● TASK REQUIREMENTS
Read the film review and decide whether each of the statements here agrees with it. For each one, reply yes or no and quote the words of the review that settle it.
1. The film opens with a prologue set in the modern day.
2. The detachment has more than 100 soldiers.
3. The heavy arms left by the Japanese include a tank.

● TEXT SHOWN

Much exceeding my expectation, this is by far the most amazing 3D Chinese film I have ever watched in the theater, breathtakingly sets out the vast North East snowfield where the story unfolds, without compromising the luminance of the screen. Despite that the film starts with a modern-day prologue in New York, which inconveniently enforces a weird sense of incongruity with the main event, the first impression is pretty awesome, however, this subplot will continue to distract viewers out of the picture every so often and largely banks on heart-throb Gen Han's presence.
The story takes place in 1947, a Communist detachment named 203 lead by Jianbo (Kenny Lin) fights against the bandit chieftain Cinereous Vulture (Leung), who takes over the Tiger Mountain with his eight warriors and thousands of bandits, plus heavy arms left by Japanese after the Anti-Japanese War (1937-1945), including artilleries, cannons and a tank. Hogging the vantage point, they constantly attacks the villages nearby and becomes a major threat in the turf. Whereas the detachment has only 30 soldiers altogether with much lighter weaponry. There is only one way to win this battle against heavy odds, to circumvent the head-on confrontation and outwit the enemy by an audacious sneak attack.

● DATA TO EXAMINE
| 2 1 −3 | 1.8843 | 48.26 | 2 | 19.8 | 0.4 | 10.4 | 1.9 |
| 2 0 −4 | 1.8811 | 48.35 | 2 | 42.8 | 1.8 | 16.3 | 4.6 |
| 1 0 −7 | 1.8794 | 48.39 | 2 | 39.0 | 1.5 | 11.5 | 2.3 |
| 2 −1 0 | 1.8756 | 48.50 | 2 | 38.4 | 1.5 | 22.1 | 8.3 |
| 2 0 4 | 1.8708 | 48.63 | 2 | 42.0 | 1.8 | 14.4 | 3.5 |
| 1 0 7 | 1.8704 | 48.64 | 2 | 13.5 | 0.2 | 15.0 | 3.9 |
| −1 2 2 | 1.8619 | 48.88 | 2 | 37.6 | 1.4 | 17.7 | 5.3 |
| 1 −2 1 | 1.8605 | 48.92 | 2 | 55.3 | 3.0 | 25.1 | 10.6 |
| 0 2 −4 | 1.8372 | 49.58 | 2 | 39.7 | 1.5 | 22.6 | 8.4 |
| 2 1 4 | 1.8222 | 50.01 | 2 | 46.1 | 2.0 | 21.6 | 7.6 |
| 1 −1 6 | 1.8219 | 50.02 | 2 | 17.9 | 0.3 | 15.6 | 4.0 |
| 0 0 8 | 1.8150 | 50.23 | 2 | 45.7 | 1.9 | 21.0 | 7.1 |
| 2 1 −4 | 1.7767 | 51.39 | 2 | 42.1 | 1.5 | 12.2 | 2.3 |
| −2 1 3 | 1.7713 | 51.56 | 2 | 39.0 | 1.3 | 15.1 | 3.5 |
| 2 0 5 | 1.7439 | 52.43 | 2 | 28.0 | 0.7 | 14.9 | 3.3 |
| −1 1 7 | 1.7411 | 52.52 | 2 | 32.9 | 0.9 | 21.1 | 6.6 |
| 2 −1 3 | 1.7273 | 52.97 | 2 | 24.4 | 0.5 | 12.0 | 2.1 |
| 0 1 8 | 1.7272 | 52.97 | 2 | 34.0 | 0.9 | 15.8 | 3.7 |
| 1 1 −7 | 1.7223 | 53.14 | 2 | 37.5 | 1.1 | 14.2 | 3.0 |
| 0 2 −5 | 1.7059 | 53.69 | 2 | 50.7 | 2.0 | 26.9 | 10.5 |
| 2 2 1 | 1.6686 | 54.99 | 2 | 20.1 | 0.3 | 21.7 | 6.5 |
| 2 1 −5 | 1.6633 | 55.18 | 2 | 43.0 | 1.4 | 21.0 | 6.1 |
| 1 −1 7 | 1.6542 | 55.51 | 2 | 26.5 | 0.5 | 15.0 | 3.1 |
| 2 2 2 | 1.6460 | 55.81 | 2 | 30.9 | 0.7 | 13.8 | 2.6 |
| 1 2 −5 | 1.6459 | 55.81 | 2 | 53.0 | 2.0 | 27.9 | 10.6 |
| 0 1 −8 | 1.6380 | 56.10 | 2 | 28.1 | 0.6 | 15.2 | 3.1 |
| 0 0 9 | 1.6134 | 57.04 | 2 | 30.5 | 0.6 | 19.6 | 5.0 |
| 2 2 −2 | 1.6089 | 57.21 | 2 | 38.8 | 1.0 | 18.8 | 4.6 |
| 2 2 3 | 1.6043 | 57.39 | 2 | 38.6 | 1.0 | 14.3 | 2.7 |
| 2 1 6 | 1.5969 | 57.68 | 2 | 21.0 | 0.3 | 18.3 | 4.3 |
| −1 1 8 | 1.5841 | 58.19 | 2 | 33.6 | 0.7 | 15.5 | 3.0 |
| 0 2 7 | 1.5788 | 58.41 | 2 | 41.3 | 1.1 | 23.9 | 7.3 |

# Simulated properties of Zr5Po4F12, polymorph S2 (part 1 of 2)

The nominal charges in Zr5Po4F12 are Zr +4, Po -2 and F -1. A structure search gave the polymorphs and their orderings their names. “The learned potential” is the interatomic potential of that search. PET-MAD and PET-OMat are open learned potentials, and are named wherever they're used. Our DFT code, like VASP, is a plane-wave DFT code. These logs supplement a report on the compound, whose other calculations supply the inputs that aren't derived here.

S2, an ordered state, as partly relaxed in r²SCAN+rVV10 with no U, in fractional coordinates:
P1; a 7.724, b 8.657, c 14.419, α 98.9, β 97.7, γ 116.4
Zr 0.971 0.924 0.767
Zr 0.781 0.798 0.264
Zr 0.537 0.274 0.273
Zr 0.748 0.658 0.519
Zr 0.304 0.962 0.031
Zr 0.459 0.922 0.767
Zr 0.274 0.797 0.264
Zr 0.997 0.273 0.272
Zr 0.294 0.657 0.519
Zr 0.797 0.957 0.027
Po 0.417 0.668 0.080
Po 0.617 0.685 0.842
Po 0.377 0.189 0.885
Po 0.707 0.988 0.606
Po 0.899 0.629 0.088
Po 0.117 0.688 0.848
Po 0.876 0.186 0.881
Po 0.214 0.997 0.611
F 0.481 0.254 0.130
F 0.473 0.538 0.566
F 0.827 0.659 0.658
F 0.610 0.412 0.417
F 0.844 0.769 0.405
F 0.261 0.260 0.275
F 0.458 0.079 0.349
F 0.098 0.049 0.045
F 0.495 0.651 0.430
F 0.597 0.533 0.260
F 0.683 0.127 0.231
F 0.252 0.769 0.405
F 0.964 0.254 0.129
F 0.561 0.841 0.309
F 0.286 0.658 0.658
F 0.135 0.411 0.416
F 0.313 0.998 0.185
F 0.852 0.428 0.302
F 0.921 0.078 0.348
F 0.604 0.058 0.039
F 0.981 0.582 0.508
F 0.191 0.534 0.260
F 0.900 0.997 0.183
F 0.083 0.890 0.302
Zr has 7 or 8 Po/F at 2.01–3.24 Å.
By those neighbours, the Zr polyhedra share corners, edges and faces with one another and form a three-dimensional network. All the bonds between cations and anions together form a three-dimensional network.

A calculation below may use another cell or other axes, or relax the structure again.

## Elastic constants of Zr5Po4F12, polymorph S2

● RESPONSE
1. Yes: "the film starts with a modern-day prologue in New York"
2. No: "the detachment has only 30 soldiers altogether"
3. Yes: "heavy arms left by Japanese after the Anti-Japanese War (1937-1945), including artilleries, cannons and a tank"